On July 3rd, 2023, GFD hosted an online seminar with Yilin Sun, Emeritus Professor of Continuing Education at Seattle Colleges. In addition to her impressive scholarly and professional accomplishments, her dedication to helping students learn and grow came through during her inspiring seminar on empowering students through a culturally responsive pedagogy. 

While Yilin offered us many insights, two of them stood out. The first insight pertains to shifting our own mindsets as educators from “deficit-based” to “asset-based,” that is, to re-conceive the cultural differences that students bring to the classroom (e.g., along the dimensions of socioeconomic background, gender, race/ethnicity, learning style) as resources for enriching collective learning experience. Importantly, this shift in our mindsets requires us to reflect on our implicit biases regarding students and their cultures and practice “de-biasing” our minds reflexively.

Yilin’s second insight complements her first: shifting from the “deficit-based” mindset to the “asset-based” one is coterminous with shifting from the “traditional” approach to the “transformed” one that enables students to exercise a greater degree of agency in their learning. Through this transformed approach, educators become “facilitators” — rather than “teachers” — who encourage and motivate students to deeply learn about themselves vis-a-vis the world through dialogues and collaborations across cultural boundaries. 

In short, this powerfully transformative pedagogy operates as a process, i.e., a feedback loop between “identifying assets,” “activating assets,” and “cultivating assets.” Given its fundamentally iterative nature, the asset-based culturally responsive pedagogy enables students to make the best of their cultural differences as evolving resources for learning over the course of the semester. To successfully implement such a pedagogy, we educators must first practice and embody respect for cultural differences among our students and the skills to mobilize these differences as resources for learning and growth.
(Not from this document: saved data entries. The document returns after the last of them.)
Simulation summary

amorphous form of InGaZnO4, In atom (neighbours O at 2.10, 2.11, 2.14 and 2.14 Å; nearest metal In at 2.93 Å; 1.91 Å from the defect) at an O vacancy (charge +1; the missing O was bonded to 2 In and 1 Zn; nearest metals In at 1.9 Å, In at 1.9 Å, Zn at 2.9 Å, Zn at 3.4 Å and Ga at 3.6 Å) by LAK on r²SCAN geometries (remark: not checked against measurements; a learned potential made the glass; the isotropic part lacks core polarization; this form is never the stable one in HSE06) => isotropic ¹¹⁵In HFCC 1082 MHz, principal value of A(¹¹⁵In) with the smallest magnitude 991 MHz, principal ¹¹⁵In hyperfine coupling constant of intermediate magnitude 994 MHz, ¹¹⁵In HFCC (largest-magnitude principal component) 1263 MHz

Computed values

Within r2SCAN with HSE06 band edges, ZrVSi on a H-terminated diamond(100) substrate (remark: this method failed its lab check) is found to have an electron barrier of 4.94 eV and a hole barrier of 0.35 eV.
FeB₄ on a ZnO(10-10) substrate was studied in r2SCAN with HSE06 band edges (remark: this method failed its lab check), where its electron barrier equals -0.33 eV and its hole barrier equals 2.83 eV.
Within r2SCAN with HSE06 band edges, Hf on an AlN(000-1) substrate (remark: this method failed its lab check) is found to have an electron barrier of 0.02 eV and a hole barrier of 5.59 eV.
a Hf₂Ge(211) contact to AlNbO₄(001) was studied in r2SCAN+rVV10 with HSE06 band edges (remark: this method failed a lab check: a barrier's change between two metals on one substrate), where its electron barrier equals 0.43 eV and its hole barrier equals 4.69 eV.
Within r2SCAN+rVV10 with HSE06 band edges, 1L GaS on a Sn(100) electrode (remark: this method failed a lab check: a barrier's change between two contacts, against spectra) is found to have an electron barrier of 0.674 eV and a hole barrier of 2.60 eV.
VN on a c-BN(110) substrate was studied in r2SCAN with HSE06 band edges (remark: this method failed its lab check), where its electron barrier equals 3.20 eV and its hole barrier equals 2.58 eV.
amorphous Y0.6Si0.4O1.7 on SiGe was studied in r2SCAN with hybrid band edges (remark: a learned potential made the glass; this method failed its lab check), where its electron barrier equals 2.466 eV and its hole barrier equals 3.56 eV.
Within r2SCAN with HSE06 band edges, Ga on a BP(001) substrate (remark: this method failed a lab check: a barrier's change between two contacts on one III–V crystal; this method failed a lab check: a barrier's change between two nitrides or other such compounds on Si or Ge) is found to have an electron barrier of 0.77 eV and a hole barrier of 1.18 eV.
Within r2SCAN+rVV10 with HSE06 band edges, V(110) in contact with rock salt-type NaF(001) is found to have an electron barrier of 2.31 eV.
Within r2SCAN with HSE06 band edges, HfOs on a CdSe(0001) substrate (remark: this method failed its lab check) is found to have an electron barrier of -0.13 eV and a hole barrier of 1.55 eV.
a HfTe₂(0001) contact to TbVO₄(110) was studied in r2SCAN+rVV10 with HSE06 band edges (remark: this method failed a lab check: a barrier's change between two metals on one substrate; 4f levels left out), where its electron barrier equals 0.57 eV and its hole barrier equals 3.89 eV.
Within r2SCAN with hybrid band edges, 4H-SiC with an amorphous Ge₀.₇Al₀.₃O₁.₈₅ overlayer (remark: a learned potential made the glass; this method failed a lab check: barrier for electrons) is found to have an electron barrier of -0.005 eV.
Pm-3m PdCu3(110) on F-43m HfPdSn(110) was studied in r2SCAN+rVV10 with HSE06 band edges (remark: this method failed a lab check: a barrier's change between two metals on one substrate), where its electron barrier equals 0.29 eV and its hole barrier equals 0.29 eV.
Nb(110) in contact with rock salt-type MgO(110) was studied in r2SCAN+rVV10 with HSE06 band edges, where its electron barrier equals 2.46 eV.
a Nb₂Se(001) contact to Na₂HgO₂(001) was studied in r2SCAN+rVV10 with HSE06 band edges (remark: this method failed a lab check: a barrier's change between two metals on one substrate), where its electron barrier equals 1.90 eV and its hole barrier equals 0.89 eV.
Within r2SCAN with HSE06 band edges, ScSn₂ on an InP(100) substrate (remark: this method failed its lab check) is found to have an electron barrier of 0.27 eV and a hole barrier of 1.07 eV.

| crystal | space group | case | functional | computed min. direct gap [eV] | experiment |
|---|---|---|---|---|---|
| LiBiGe2O6 | P4/mmm | at 9 GPa | HSE06+D3(BJ) | 4.093 | - |
| Li8PbO6 | R-3 | - | LAK | 3.065 | - |
| Mg3ZnO4 | P4/mmm | - | HSE06 | 5.312 | - |
| TiO$_2$ | C222$_1$, no. 20 | - | HSEsol | 4.822 | TiO2 (anatase, I41/amd): smallest direct gap = 3.98 eV (experiment quoted from earlier work) |
| MoSTe | R3m, no. 160 | +1.5% biaxial strain in the (0001) plane | GW (G₀W₀@PBE) | 1.627 | - |
| GeSb$_2$STe$_3$ | - | 2D sheet, +1.6% uniaxial strain along a shortest lattice vector | rVV10 | 0.440 | - |
| YSc2Al3N6 | Cm | - | PBE | 1.344 | - |
| ZnMg$_2$O$_3$ | P-6m2, no. 187 | -1.2% uniaxial strain along [1-100] | HSE06@PBE | 4.012 | - |
| HfSnO4 | P-4m2 | on the lattice of HfTiO4 | PBEsol | 2.494 | - |
| HfZrSr$_2$O$_6$ | Pmm2, no. 25 | - | WC | 3.742 | - |
| YScGaN3 | P3m1 | +2% uniaxial strain along [11-20], other dimensions held | revPBE | 1.838 | - |
| Hf2ZrO6 | P-3m1 | - | HSE06@PBE | 5.570 | - |
| Nb$_2$O$_5$ | P2/m, no. 10 | - | r2SCAN+rVV10 | 2.980 | Nb2O5 (orthorhombic, Pbam): band gap = 3.5 eV |
| AlB2N2P | Cm | -1.5% uniaxial strain along [001] | PBEsol | 1.698 | - |
| SnGeSe$_2$ | Pmc2$_1$, no. 26 | -4.5% uniaxial strain along [100], other dimensions held | rVV10 | 0.772 | - |
| tetragonal SrC$_2$ | I4/mmm, no. 139 | - | B3PW91 | 4.165 | - |
| Ta$_2$O$_5$ | Cmmm, no. 65 | - | HSE06@PBE | 4.597 | Ta2O5 (Amm2): band gap = 4.0 eV (powder, diffuse reflectance) |
| B4 MgO | - | +1.5% shear strain between [11-20] and [1-100] | HSE06@PBE | 5.069 | unstrained MgO (Fm-3m): band gap = 7.7 eV (direct, optical) |
| Ca2SiCO6 | R32 | - | HSE06 | 5.809 | - |
| rock-salt GaN | Fm-3m | +1.6% uniaxial strain along [111] | RPBE | 2.225 | unstrained GaN (wurtzite, P63mc): band gap = 3.42 eV |
| NbTaScLuO$_8$ | P2, no. 3 | +3% biaxial strain in the (010) plane | PBE | 3.309 | - |
| SnSi$_7$ | Cm, no. 8 | - | rSCAN | 0.556 | - |
| Ti$_3$ZrO$_8$ | P-4m2, no. 115 | +1.5% uniaxial strain along [110], other dimensions held | PBE+U | 2.714 | - |
| AsF5 | I4/m | +0.5% biaxial strain in the (001) plane | GW (G₀W₀@PBE) | 7.888 | - |
| LuNbO4 | P-4m2 | at 4 GPa | PW91 | 2.006 | - |
| GeS | - | sheet, +2.4% uniaxial strain in its plane, at right angles to a shortest lattice vector, other dimensions held | PBEsol | 1.557 | - |
| SrYGaO4 | I4mm | - | r2SCAN | 4.769 | - |
| hexagonal La$_2$O$_3$ | - | +2% uniaxial strain along [1-100] | PBE | 3.973 | La2O3 (C-form, Ia-3): optical gap = 5.6 eV (film, onset of strong absorption, UV absorption edge) |
| Ge$_2$SiN$_4$ | P2$_1$/m, no. 11 | +3% biaxial strain in the (001) plane | PBE+D3(BJ) | 2.879 | - |
| BiAgCs$_2$Cl$_6$ double perovskite | Fm-3m, no. 225 | - | PBE | 2.777 | - |
| InSe | - | 2D sheet | PBE | 1.522 | - |
| PbCl$_2$ | Fm-3m, no. 225 | - | RPBE | 3.708 | PbCl2 (orthorhombic, Pnma): band gap = 4.88 eV (298 K) |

Compound  Space group  System  Theory  Remark  Result  measured
In (indium metal)  Cmce  (001) face, film 12.6 angstroms in thickness  PBEsol  doubtful  electronic density of states near the Fermi level (within about 0.2 eV) 0.371 states/eV per atom  -
ordered SnS$_{1.5}$Te$_{0.5}$  R$\bar{3}$m  neutral H interstitial (H$_\text{i}$), supercell size: 24 atoms, reference: pure elements  PBEsol  -  E$_f$ 0.11 eV  -
NbTaTi$_2$Si$_8$  C222  -  PBEsol  -  crystallographic density D$_x$ 5.842 g/cc; avg. NN distance r$_{NN}$ 2.533 Å; unit-cell parameter a 8.245 Å; b-axis length 8.574 Å; c-axis length 4.779 Å; average distance from Nb to its 10 nearest neighbors 2.682 Å  -
Y$_2$O$_3$ (yttrium sesquioxide)  -  thin film exposing the (100) face, film thickness ~11 Å  HSE06@PBE  -  EA 1.39 eV  -
Ta6GaPb  Pm-3  neutral Ga vacancy, 32-atom cell, from the pure elements  PET-OMat-S (machine-learned potential)  -  E$_f$ 4.06 eV  -
Ni$_2$LaP$_2$  I4/mmm  -  PBEsol  -  formation energy from the elements -1.08 eV/atom  -
VNbO$_5$  Pmn2$_1$  (100) face, film 3.7 angstroms in thickness  r2SCAN  -  VBM depth below vacuum 7.37 eV  -
Co$_2$Mn  P$\bar{3}$m1  (0001) face, film 6.0 angstroms in thickness  WC  doubtful: it includes the strain energy of another functional's geometry  specific surface energy 2.50 J m⁻²  -
CaO (burnt lime)  -  -  PBE  doubtful: it includes the strain energy of another functional's geometry  formation energy from the elements -2.94 eV/atom  formation enthalpy = -635.09 kJ/mol (lime, 298 K, calorimetry)
ZnLi$_6$Cl$_8$  Fm$\bar{3}$m  neutral antisite Zn on the Li sublattice (ZnLi), 30 atoms per supercell  PBEsol+D3  doubtful  net spin magnetisation per cell 0.000 Bohr magnetons; highest spin magnetic moment among all atomic sites 0.000 Bohr magnetons  -
Mo$_2$W  Fmmm  (001) face, film 6.7 angstroms in thickness  PBEsol  -  specific surface energy 3.25 J m⁻²  -
ordered Sn$_{0.25}$Si$_{0.25}$Ge$_{0.5}$  I$\bar{4}$2d  (110) face, hydrogen-terminated film, 6.3 Å thick  GLLB-SC  -  calculated band-gap energy 2.13 eV  -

Computed values

formula & system & theory & remark & result \\
\hline
non-crystalline SiO$_{2}$ with 4.1 surface OH groups per square nanometer & MoO2Cl2 adsorbed on a full inhibitor layer of pivalic acid (bound by tBuCOOH + OH* → C5H9O2* + H2O; 2.8 per nm²), 1.45 nm² cell, gas at 10 Pa & transition-state theory on optB88-vdW//r²SCAN+rVV10 & not checked against measurements; one patch of a glass that a learned potential made; the slab has a lower form; with estimated vibrations & log10 of the equilibrium fractional coverage by the intact molecule at 400 °C, ignoring reactions -8.2 \\
amorphous Si3N4 with 4.3 NH2 and 4.3 NH per nm² & tetrakis(dimethylamido)hafnium adsorbed on a full inhibitor layer of 2,2,6,6-tetramethyl-3,5-heptanedione (enol) (bound by Hthd + NH2* → C11H19O2* + NH3; 1.7 per nm²), less one molecule per cell,, 1.16 nm² cell, gas at 10 Pa & transition-state theory on r²SCAN+rVV10 & not checked against measurements; one patch of a glass that a learned potential made; the reference layer relaxed to a lower form; the slab has a lower form; with estimated vibrations & log10 of the equilibrium fractional coverage by the intact molecule at 250 °C, ignoring reactions -6.0 \\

At first glance, this pedagogy may look demanding for many professors busy with research. But, in the context of contemporary Japan, where we have an increasing number of international students vis-a-vis Japanese students who care about diversity and inclusion, it is crucial to promote the asset-based, culturally responsive pedagogy that Yilin advocates. Especially at the University of Tokyo, this pedagogy is doubly critical: while it goes without saying that Japanese faculty members will do well by being culturally responsive to international students, international faculty members will do well, too, by being culturally responsive to Japanese students by avoiding the “deficit-based” mindset to label them as “shy,” “passive,” etc. In this regard, we were very fortunate to host Yilin’s online seminar, and we look forward to learning more from her in the future.